What a Telefonica acquisition means - to you and them
By silicon.com
Published: 31 October 2005 16:30 GMT
O2 has been on the auction block for longer than we care to remember. Rumours that Telefonica was going to sweep it into its portfolio have been around for well over a year - only today details of a deal, including a price, have been revealed.
The price is high - at £17.7bn about the highest in the sector since the telecoms bubble - but the two interesting stories here are the musical chairs that led to the deal finally being done and what a combined entity might mean.
On the first point, we can't say much. While Spain's Telefonica has been the suitor of choice for some time, others - most notably a German-Dutch bid from a teaming of Deutsche Telekom and KPN - have been sniffing around. There was even talk about a bidder from east Asia.

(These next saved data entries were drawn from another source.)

1. (10-10)-oriented LaNiIn surface in P-62m, slab thickness = 19.2 Å: DFT-PBEsol work function φ 2.84 eV
2. YScInAl in P4mm, point defect Ga_In, 1 of 8 replaced: DFT (r2SCAN) lattice parameter a 3.556 Å, unit-cell parameter c 7.149 Å, doped-site bond distance d_avg, averaged over the 14 nearest neighbours 3.289 Å, change in average atomic volume -0.942 %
Calculated properties

When a sheet of GeSb₂Se₂Te₂ (uniaxial strain of +1.5% parallel to the shortest primitive vector) is calculated with LDA (remark: doubtful), the electron affinity (EA) is 5.89 eV.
{"formula": "hexagonal BaLiAs", "sg": "#187", "xc": "r2SCAN", "volume [Å³ per atom]": 27.4}
{"formula": "orthorhombic PbSnSSe", "sg": "#26", "xc": "r2SCAN+rVV10", "volume [Å³ per atom]": 26.5}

- Bi1 Ga1 O3 (#14), neutral oxygen-site vacancy (VO) (next to 2 Ga), 40-atom cell: r²SCAN calculated largest gap near E_F 2.369 eV, calculated electronic gap between occupied and empty levels 2.369 eV
- Ag1 Au3 Hg3 Mg2 (#8): GGA-PBEsol (remark: doubtful: the cell and its end members may not have kept one structure) excess enthalpy over a mechanical mixture of C2/m Mg2Au3Ag4 and C2/m Mg2Au3Hg4 -11.65 meV per atom
- Ge4 In1 Pt3 Sr2 (#115), neutral strontium-site vacancy (VSr), 30-atom cell, from the pure elements: HSE (remark: doubtful: it includes the strain energy of another functional's geometry) E_form 3.80 eV
- Ga1 Ti3(100) surface (#59), 9.2 Å film: HISS (remark: doubtful: it includes the strain energy of another functional's geometry) surface energy γ 2.22 J m⁻²
- Al4 Co3 Cu1(110) surface (#123), 10.0 Å film: GGA-PBEsol work function φ 4.89 eV
- Fe1 Pt1 Sn6 Sr2 (#38): GGA-PBEsol crystal density 7.615 g/cm³, average nearest-neighbor distance 2.692 Å, lattice parameter along the a axis 6.758 Å, unit-cell edge length b 6.728 Å, length of lattice vector c 10.92 Å, mean Fe–neighbor distance (5 nearest neighbors) 2.493 Å
- As2 Ba1 Cr1 Cu1(100) surface (#119), 8.1 Å film: WC D(E) averaged from about 0.2 eV below to about 0.2 eV above E_F 0.382 states/eV per atom, spin polarization around the Fermi energy 97.64 %, highest spin magnetic moment among all atomic sites 3.555 μB
- Ta3Nb5P8 (Cm): r²SCAN lattice parameter along the a axis 15.19 Å, unit-cell edge length b 3.333 Å, length of lattice vector c 11.90 Å
- Au1 O6 Sc3(100) surface (#2), 12.7 Å film: MACE-MPA-0 (machine-learned potential) surface energy γ 1.31 J m⁻²
- Cd4 La1 Mg2 Y1 (#123): vdW-DF-cx (remark: doubtful: it includes the strain energy of another functional's geometry) ΔH_f -0.34 eV atom⁻¹
- Au1 Mg4 Pd1 Pt2 (#166): EAM (force field) (remark: without LO-TO splitting) maximum zone-center phonon frequency (no LO-TO splitting) 302 cm-1
- CsVN2 (Fd-3m), Zr substituting for V, 1 in 8: DSH (remark: doubtful) net spin magnetisation per cell 1 μB
- Cu2 In1 Mg1 (#225): r²SCAN calculated band gap 0.00 eV
- In6 S3 Se2 Te1 (#8), 2D sheet, 1 layer: r2SCAN+D3(BJ) ΔH_f -0.60 eV atom⁻¹
- Ba1 Cr1 S2(100) surface (#129), 4.5 Å film: GGA-PBEsol net magnetic moment μ 1.00 μB/atom
- Ag8 As1(100) surface (#139), 17.3 Å film: GGA-PBEsol calculated band gap 0.00 eV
Q: What does GGA-PBEsol give for ordered Sn0.2Si0.8C (Cm, no. 8) (-1% uniaxial strain along [010])?
A: The cell volume per atom is 11.2 A^3/atom.

Task: estimate the LDA result for Pb2LaTaO6 (C2/m) (remark: doubtful).
Answer: directionally averaged hole effective mass (harmonic mean) 0.888 m0

Task: estimate the RPBE result for barium zirconium tin selenide (Ba2ZrSnSe6) (P4/mmm, no. 123).
Answer: DOS near E_F (about ±0.2 eV) 0.388 states/eV per atom

Q: What does GGA-PBEsol give for VO2(B) (C2/m, no. 12)?
A: The cell volume per atom is 11.1 A^3/atom.
Experimentally, VO2 (C2/m) has a volume of 11.42 Å³/atom (diffraction).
Computed values

CH2CHCCH adsorbed on Ir(211) / rev-vdW-DF2 / shortest C-Ir distance (adsorbate C, surface Ir) 2.05 angstrom / length of the C–H bond in the adsorbed state 1.10 angstrom / d_max(C-C) within the adsorbate 1.49 angstrom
First-principles data

DFT-PBEsol predicts that TiWGe₄ (P4/mmm) has a phonon contribution to the basal-plane electrical resistivity at 300 K of 15.21 μΩ-cm, a ρc (phonon-limited, 300 K) of 24.78 μΩ-cm, a total EPC strength λ of 0.300 and an electron mean free path at 300 K of 9.629 nm.
DFT-r2SCAN gives hcp Cd (P63/mmc) (remark: doubtful: it relaxed to a cell whose proportions differ from the given one's by over 8%) a phonon contribution to the basal-plane electrical resistivity at 300 K of 10.22 μΩ-cm, a ρc (phonon-limited, 300 K) of 15.70 μΩ-cm, a total EPC strength λ of 0.676 and an electron mean free path at 300 K of 11.50 nm. When it is measured, the resistivity is 6.8 μΩ cm (hexagonal, single crystal, in the basal plane, 293 K), the resistivity is 7.73 μΩ cm (along c, 273 K) and the electron–phonon coupling constant is 0.38 (hcp).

First-principles data

With PBEsol, we obtain for tetragonal Pd-Zn compound Pd<sub>3</sub>Zn (I4/mmm, tetragonal) a lowest optical phonon at the zone centre (negative if imaginary) of 134.6 cm⁻¹. With PBEsol, we obtain for monoclinic barium antimonide BaSb (C2/m, monoclinic) a density of states within about 0.2 eV of the Fermi level of 0.261 states/eV per atom, a mean Fermi velocity of 2.775 10⁵ m/s, a shear modulus (Hill average) of 15.54 GPa, a Young's modulus (Hill average) of 40.02 GPa, a Poisson's ratio (Hill average) of 0.288 and a longitudinal speed of sound in a polycrystal of 3.041 km/s. Calculations on W3MoRu2 (Cmmm) with optB88-vdW yield a computed band gap of 0.0 eV. With optB88-vdW, we obtain for Ir5RhSi4 (C2/m) (+2.4% biaxial strain in the (001) plane) a density of states within about 0.2 eV of the Fermi level of 0.236 states/eV per atom. Calculations on trigonal titanium tin platinum telluride TiSnPtTe<sub>6</sub> (P3m1, trigonal) with r²SCAN+D3(BJ) (remark: without LO-TO splitting) yield a highest zone-center phonon of 248 cm⁻¹. With PET-OMAD-S (machine-learned potential), we obtain for LiIn2AsTe2 (I-4m2) (remark: without LO-TO splitting) a highest zone-center phonon of 341 cm⁻¹. With HSE06, we obtain for orthorhombic Rh-Cu-Zn compound Rh<sub>2</sub>CuZn<sub>3</sub> (Cmmm, orthorhombic) (at the lattice parameters of Rh<sub>2</sub>AgZn<sub>3</sub>) (remark: without LO-TO splitting) a highest zone-center phonon of 229 cm⁻¹. With PBEsol, we obtain for monoclinic titanium niobium nitride Ti<sub>2</sub>Nb<sub>2</sub>N<sub>3</sub> (C2/m, monoclinic) a lowest optical phonon at the zone centre (negative if imaginary) of 167.5 cm⁻¹, an electron-phonon coupling constant λ of 0.708 and an electrons' mean free path at 300 K of 3.191 nm. Calculations on SrAuSi (P63/mmc) with HSE12 yield a computed band gap of 0.0 eV. Calculations on orthorhombic Ca-Pd-Zn compound Ca<sub>2</sub>Pd<sub>2</sub>Zn (Immm, orthorhombic) with PET-OMAD-S (machine-learned potential) yield a formation energy of -0.7 eV per atom. With r²SCAN, we obtain for monoclinic Fe<sub>2</sub>Sb<sub>2</sub>O<sub>7</sub> (C2/m, monoclinic) (remark: not the ground state) a density of states within about 0.4 eV of the Fermi level of 0.241 states/eV per atom, a spin polarisation near the Fermi level of -85.79 %, a shear modulus (Hill average) of 25.80 GPa, a Young's modulus (Hill average) of 70.15 GPa, a largest spin moment on one atom of 3.606 μB and a Poisson's ratio (Hill average) of 0.359. Calculations on orthorhombic potassium thallium chloride K<sub>2</sub>TlCl<sub>3</sub> (Immm, orthorhombic) ((100)-plane biaxial strain: +1%) with r²SCAN yield a computed band gap of 4.4 eV.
Calculations on AlCo2Nb (space group P4/mmm) with MACE-MPA-0 (machine-learned potential) yield a volume of 13.0 Å³ per atom.
Calculations on HfNiGe (space group F-43m) (-2.4% biaxial strain in the (001) plane) with LDA (VWN) yield a calculated smallest direct gap of 1.041 eV.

{"compound": "clausthalite (lead monoselenide)", "system": "lithium substitutional on lead, in the growth that favours it most", "method": "r2SCAN+rVV10 with HSE06 band edges", "formation energy with Fermi level at valence band top (charge 0) [eV]": 0.27, "formation energy with Fermi level at valence band top (charge -1) [eV]": 0.27}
First-principles data

When SnHf2Ba3O9 (space group P4/mmm) is calculated with MACE-MPA-0+D3(BJ) (machine-learned potential), the formation energy is -3.24 eV per atom. We ran SevenNet-0 (machine-learned potential) on Ga2SiO5 (space group Pnma) and found that its formation energy is -2.22 eV per atom. We ran PET-OMAD-S (machine-learned potential) on Al2Ga2NP3 (space group Pm) and found that its formation energy is -0.41 eV per atom. When BiAlO3 (space group R-3) is calculated with MACE-MPA-0+D3(BJ) (machine-learned potential) (remark: doubtful: it relaxed to a cell whose proportions differ from the given one's by over 8%), the formation energy is -2.27 eV per atom. When AlY2N3 (space group C2/m) is calculated with DFT (r2SCAN), the formation energy is -1.48 eV per atom. When MgAl2N2F2 (space group F-43m) is calculated with SCAN (remark: doubtful: it includes the strain energy of another functional's geometry), the formation energy is -1.98 eV per atom. We ran DFT (PBEsol) on PtHfSi (space group Pnma) and found that its formation energy is -1.18 eV per atom. We ran DFT (r2SCAN) on alpha-quartz SiO2 (space group P3221) and found that its formation energy is -2.94 eV per atom. As measured, SiO2 (P3221) has a formation enthalpy of -3.1471 eV/atom (alpha, 298 K).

DFT results

Calculations on BaPd₄O₈ (barium palladium oxide) (space group #166) with r2SCAN-L (remark: doubtful: a missing or small moment may come from starting with too little spin, or none) yield a calculated band gap of 0.00 eV.
Calculations on NiP₃Si₂ (space group #8) (Imm2-ordered) with PBEsol+DMFT yield a calculated band gap of 0.00 eV.
Calculations on Cu₆Fe₂SnS₈ (copper iron tin sulfide) (space group #115) (ε_biax = +3% in the (001) plane) with DFT (PBEsol) (remark: not the ground state) yield a calculated band gap of 0.00 eV.
With r2SCAN meta-GGA, we obtain for Ba₃Zn₂Sn₂Pb₂ intermetallic (space group #8) a calculated band gap of 0.00 eV.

The Telefonica deal seems to make the most sense. There are no competition issues, something that would be less clear if Deutsche Telekom had been successful - that telco owns T-Mobile but the UK is now diverse enough that regulators could have possibly consented to O2 and T-Mobile combining here.
Also, whereas Telefonica isn't present in Germany, Ireland or the UK - O2's territory - it has interests across Latin America. O2's expertise, looking to various technologies and approaches, would seem to bring a lot to that far-reaching empire.
Now - barring a successful counter bid - Telefonica will reach the premier league of European operators that includes Orange, T-Mobile and Vodafone.
As for what the entity will mean for O2 customers... we don't predict any radical changes. In theory, greater scale should lead to more efficient procurement, which should enable better value services - but don't go holding your breath for noticeable differences.
Cellular services - over GPRS, 3G, HSDPA and who knows where beyond - as well as public Wi-Fi should carry on as they were. That Telefonica also does i-mode is a pleasant coincidence, we suggest, rather than any prelude to the merger.
O2, which was spun out of British Telecom, may in the end be most talked about as the company that left Vodafone as the last remaining facilities-based mobile operator headquartered in the UK. And even if a counter bid were to be successful over the next few months, that statement would still stand.